Interesting to observe that the phrase i am excited to learn and feel privileged to be here didn't make it in the top 10 results in our semantic search!

Similarity Joins

Vector embeddings are most known for their usability in search engines, but they can be used in a variety of text analytics use cases, such as topic grouping, classification or semantic matching between documents. The VSS extension provides vector similarity joins, which can be used to conduct these types of analytics.

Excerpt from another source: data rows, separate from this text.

DFT results

[PBEsol] SrCu3O4 (strontium copper oxide) [Pm-3n], Ga at the Cu position (GaCu), sublattice concentration 1/12: substitution energy = -1.74 eV
[HSE06] CdHgZnTe3 (cadmium mercury zinc telluride) [P3m1], In at the Zn position (InZn) (site 2 of 2), sublattice concentration 1/8 (remark: doubtful: it includes the strain energy of another functional's geometry): substitution energy = 1.02 eV
[HSE06] HfZr2Cu intermetallic [P4/mmm], Ta at the Hf position (TaHf), sublattice concentration 1/8: substitution energy = 0.28 eV
[r2SCAN] HfTi5C2N4 [Pmm2], Zr at the Ti position (ZrTi) (site 5 of 5), sublattice concentration 1/20: substitution energy = 0.16 eV
[r²SCAN+SOC] delafossite AgAlO2 [R-3m], Zn at the Ag position (ZnAg), sublattice concentration 1/7 (remark: doubtful: it includes the strain energy of another functional's geometry): substitution energy = 0.16 eV
[HSE06] Hg3Se2Te [Pmm2], Sb at the Te position (SbTe), sublattice concentration 1/4 (remark: doubtful: it includes the strain energy of another functional's geometry): substitution energy = 1.28 eV
[r2SCAN] RhSi3As2 [P1], Pt at the Rh position (PtRh) (site 2 of 2), sublattice concentration 1/6: substitution energy = 0.26 eV
[PET-MAD-S 1.6 (machine-learned potential)] La3Ni4Ga2 intermetallic [C2/m], Cd at the Ga position (CdGa), sublattice concentration 1/6: substitution energy = 1.18 eV
[HSE06+D3(BJ)] 1T-SiTe2 [P-3m1], Ag substituting for Si, 1 in 9 (remark: doubtful: it includes the strain energy of another functional's geometry): substitution energy = 0.40 eV
[HSE06] Rb2TaF2Br4 [C2/m], Se at the Br position (SeBr) (site 2 of 2), sublattice concentration 1/16: substitution energy = 0.14 eV
[r2SCAN] PtAg8 intermetallic [I4/mmm], Pd at the Ag position (PdAg) (next to 10 Ag and 2 Pt), sublattice concentration 1/24: substitution energy = -0.18 eV
[r²SCAN+rVV10] Sb2Se2Te [R3m], Ge at the Sb position (GeSb) (next to 6 Se), sublattice concentration 1/14: substitution energy = 0.51 eV
[r2SCAN] Ba2NiP (barium nickel phosphide) [R3m], Sr at the Ba position (SrBa) (site 2 of 2), sublattice concentration 1/14: substitution energy = -0.04 eV
[LDA] Nb2Mn3Pt intermetallic [P63/mmc], Pd at the Pt position (PdPt), sublattice concentration 1/6 (remark: doubtful: it includes the strain energy of another functional's geometry): substitution energy = 0.96 eV
[LDA] In2Ga2Al3Sb7 (indium gallium aluminum antimonide) [P1], Si at the Sb position (SiSb) (site 3 of 7), sublattice concentration 1/14 (remark: doubtful: it includes the strain energy of another functional's geometry): substitution energy = 0.93 eV
[r2SCAN] ordered Cd0.5Hg0.5Se [P1], Au at the Hg position (AuHg) (site 1 of 2), sublattice concentration 1/8: substitution energy = 1.33 eV
[PET-OMat-S (machine-learned potential)] Pd9Au2Zn intermetallic [P4/mmm], Co at the Pd position (CoPd) (site 1 of 4), sublattice concentration 1/18: substitution energy = 0.42 eV
[HSE06] scheelite-type SrMoO4 [I41/a], K at the Sr position (KSr), sublattice concentration 1/8 (remark: doubtful: it includes the strain energy of another functional's geometry): substitution energy = 6.41 eV
[PET-MAD-S 1.6 (machine-learned potential)] δ-Cr, substitutional Na impurity (NaCr) (12-fold site), sublattice concentration 1/32: substitution energy = 4.33 eV
[r2SCAN] Th2S2SeH2, Bi at the Se position (BiSe) in a sheet, sublattice concentration 1/4: substitution energy = 4.03 eV
[MACE-MPA-0 (machine-learned potential)] alpha-As2Te3, Co at the As position (CoAs) (6-fold site), sublattice concentration 1/12 (remark: doubtful: it includes the strain energy of another functional's geometry): substitution energy = -0.04 eV
[MACE-MPA-0 (machine-learned potential)] In3Ga5P7As [Pmm2], Pb at the Ga position (PbGa) (site 4 of 5), sublattice concentration 1/10: substitution energy = 1.59 eV
[MACE-MPA-0 (machine-learned potential)] LiNbO3-type ZnSnO3, P at the Zn position (PZn), sublattice concentration 1/8: substitution energy = 2.29 eV
[optB88-vdW] Hf4CuGaC2 (hafnium copper gallium carbide) [P-6m2], Zn at the Cu position (ZnCu), sublattice concentration 1/4 (remark: doubtful: it includes the strain energy of another functional's geometry): substitution energy = -0.38 eV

HfNbSn(100) surface (space group I4/mmm, #139), 4.0 Å slab; rMS-RPBEl; density of states within about 0.2 eV of the Fermi level: 1.259 states/eV per atom
CoPtPdNi(100) surface (space group I-4m2, #119), 3.8 Å slab; BLYP; density of states within about 0.2 eV of the Fermi level: 1.549 states/eV per atom; spin polarisation near the Fermi level: -72.86 %; largest spin moment on one atom: 1.975 μB
L10 AuCu(101) surface (space group P4/mmm, #123), 11.1 Å slab; DFT (r2SCAN); density of states within about 0.2 eV of the Fermi level: 0.312 states/eV per atom
Co3CuAl4(110) surface (space group P2/m, #10), 9.2 Å slab; hybrid DFT (HSE06); density of states within about 0.2 eV of the Fermi level: 0.304 states/eV per atom
Sc3NiZn2 (space group Cmmm, #65); rVV10; density of states within about 0.2 eV of the Fermi level: 0.745 states/eV per atom
Ti2Ni3Cu3 (space group R32), (10-10) surface, 3.9 Å film; hybrid DFT (HSE06); density of states within about 0.2 eV of the Fermi level: 0.392 states/eV per atom
Sc2NiAs, (010) film, about 9 Å thick (on the ordered crystal's own axes), with Pd for the outermost Ni; DFT (PBEsol); density of states within about 0.2 eV of the Fermi level: 0.838 states/eV per atom; spin polarisation near the Fermi level: 5.50 %; largest spin moment on one atom: 0.184 μB
TiV2C2(010) surface (space group Immm, #71), 6.0 Å slab; DFT (r2SCAN); density of states within about 0.2 eV of the Fermi level: 0.667 states/eV per atom
Ta3Nb2Fe (space group Cmmm, #65); HSEsol; density of states within about 0.2 eV of the Fermi level: 0.935 states/eV per atom; spin polarisation near the Fermi level: 3.16 %; largest spin moment on one atom: 2.795 μB
Mg5LaY2 (space group I4/mmm), (100) surface, 5.3 Å film; DFT (r2SCAN); density of states within about 0.2 eV of the Fermi level: 1.050 states/eV per atom
CoNi3(110) surface (space group P4/mmm, #123), 5.2 Å slab; DFT (PBEsol); density of states within about 0.2 eV of the Fermi level: 1.580 states/eV per atom; spin polarisation near the Fermi level: -75.71 %; largest spin moment on one atom: 1.894 μB
ordered Ta0.8Nb0.2C(001) surface (space group I4/m, #87), 4.4 Å slab; DFT (r2SCAN) (remark: doubtful); density of states within about 0.2 eV of the Fermi level: 0.299 states/eV per atom
InGa2BAs4 (space group R3m); DFT (PBEsol); density of states within about 0.2 eV of the Fermi level: 0.038 states/eV per atom; shear modulus (Hill average): 39.12 GPa; Young's modulus (Hill average): 99.37 GPa; elastic constant C11: 119.1 GPa; elastic constant C12: 46.87 GPa; elastic constant C13: 38.86 GPa
TaW2MoN4 (space group P-6m2); DFT (PBEsol); density of states within about 0.2 eV of the Fermi level: 0.333 states/eV per atom; shear modulus (Hill average): 235.2 GPa; Young's modulus (Hill average): 587.8 GPa; elastic constant C11: 655.7 GPa; elastic constant C12: 233.0 GPa; elastic constant C13: 237.8 GPa
TaPt2(001) surface (space group I4/mmm, #139), 12.6 Å slab; DFT (LDA); density of states within about 0.2 eV of the Fermi level: 0.560 states/eV per atom
In8Sn3(100) surface (space group C2/m, #12), 5.1 Å slab; GAM; density of states within about 0.2 eV of the Fermi level: 0.624 states/eV per atom
Au2Cu2Sn3Bi(11-20) surface (space group P3m1, #156), 4.3 Å slab; DFT (PBEsol) (remark: doubtful); density of states within about 0.2 eV of the Fermi level: 0.416 states/eV per atom
BaRu2As2, (101) slab, ~8 Å thick, indexed on the ordered crystal's axes, outermost As replaced by P; BLYP; density of states within about 0.2 eV of the Fermi level: 0.838 states/eV per atom
In2B2As3Sb (space group Cm, #8); DFT (r2SCAN); density of states within about 0.2 eV of the Fermi level: 0.109 states/eV per atom
Mg3Ga(111) surface (space group Pm-3m, #221), 10.0 Å slab; DFT (LDA) (remark: doubtful); density of states within about 0.2 eV of the Fermi level: 0.333 states/eV per atom
Mg5In2Sn2(001) surface (space group C2/m, #12), 18.5 Å slab; SOGGA; density of states within about 0.2 eV of the Fermi level: 0.382 states/eV per atom
ZrNb2C3 (space group Immm, #71); v2-sregTM; density of states within about 0.2 eV of the Fermi level: 0.320 states/eV per atom
Ta3Al, (010) film, about 10 Å thick (on the ordered crystal's own axes), with In for the outermost Al; TM; density of states within about 0.2 eV of the Fermi level: 0.956 states/eV per atom
Au2SnBi2(010) surface (space group P21/m, #11), 4.3 Å slab; hybrid DFT (HSE06); density of states within about 0.2 eV of the Fermi level: 0.207 states/eV per atom
Zr4AsN2S(11-20) surface (space group P-6m2, #187), 5.1 Å slab; r²SCAN+D3(BJ); density of states within about 0.2 eV of the Fermi level: 0.317 states/eV per atom
Co3Ni(111) surface (space group Pm-3m, #221), 4.0 Å slab; rev-vdW-DF2; density of states within about 0.2 eV of the Fermi level: 1.177 states/eV per atom; spin polarisation near the Fermi level: -75.51 %; largest spin moment on one atom: 1.667 μB
Mg3ZrCu4(10-10) surface (space group R-3m, #166), 3.8 Å slab; hybrid DFT (HSE06); density of states within about 0.2 eV of the Fermi level: 0.554 states/eV per atom
NbIrB3 (space group Cmcm), (001) surface, 9.5 Å film; DFT (r2SCAN); density of states within about 0.2 eV of the Fermi level: 0.210 states/eV per atom
PtPd2Au(11-20) surface (space group C2/m, #12), 4.2 Å slab; DFT (r2SCAN); density of states within about 0.2 eV of the Fermi level: 1.933 states/eV per atom
ZrPtIn(110) surface (space group F-43m, #216), 6.7 Å slab; DFT (r2SCAN); density of states within about 0.2 eV of the Fermi level: 1.246 states/eV per atom
MgNi2Al(110) surface (space group Fm-3m, #225), 8.3 Å slab; DFT (r2SCAN); density of states within about 0.2 eV of the Fermi level: 0.460 states/eV per atom
NbW (space group P4/nmm); MS1; density of states within about 0.2 eV of the Fermi level: 0.599 states/eV per atom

For example, we show in the below heatmap chart the number of texts for each combination of emotion labels, where the x-axis corresponds to the semantic matching between the text and the emotion, the y-axis to the classified emotion, and the color indicates the count of texts assigned to each pair:

It is particularly noticeable that from the 6 emotions, only sadness has a strong semantic match with the text classified with the same label. As with full-text search, semantic search is affected by differences in document length (in this case the emotion keyword versus a text).

While each type of search has its own applicability, we observed that some results are not as expected:

  • keyword search and full-text search do not take word meaning into account;
  • semantic search scored synonyms higher than the search text.

In practice, the three search methods are combined and used to perform a “hybrid search”, in order to improve the search relevance and accuracy. We start by calculating the score for each type of search, by implementing custom logic, such as a check on the emotion:

if(
    emotion = 'joy' and contains(text, 'excited to learn'),
    1,
    0
) exact_match_score,

fts_main_text_emotions.match_bm25(
        text_id,
        'excited to learn'
)::decimal(3, 2) as bm25_score,

array_cosine_similarity(
    text_embedding,
    input_text_embedding
)::decimal(3, 2) as cosine_similarity_score

The BM25 score is ranked in descending order and the cosine distance in ascending order. In hybrid search, we use the array_cosine_similarity score to ensure the same sort order (in this case descending).

cosine similarity = 1 - cosine distance

Because the BM25 score can be, in theory, unbounded, we need to scale the score to the interval [0, 1] by implementing the min-max normalization:

max(bm25_score) over () as max_bm25_score,
min(bm25_score) over () as min_bm25_score,
(bm25_score - min_bm25_score) / nullif((max_bm25_score - min_bm25_score), 0) as norm_bm25_score

The hybrid search score is calculated by applying a weight to the BM25 and cosine similarity scores:

if(
    exact_match_score = 1,
    exact_match_score,
    cast(
        0.3 * coalesce(norm_bm25_score, 0) +
        0.7 * coalesce(cosine_similarity_score, 0)
        as
        decimal(3, 2)
    )
) as hybrid_score

And here are the results! Much better, don't you think?

Conclusion

In this post, we showed how DuckDB can be used for text analytics by combining keyword, full-text, and semantic search techniques. Using the experimental fts and vss extensions with the sentence-transformers library, we demonstrated how DuckDB can support both traditional and modern text analytics workflows.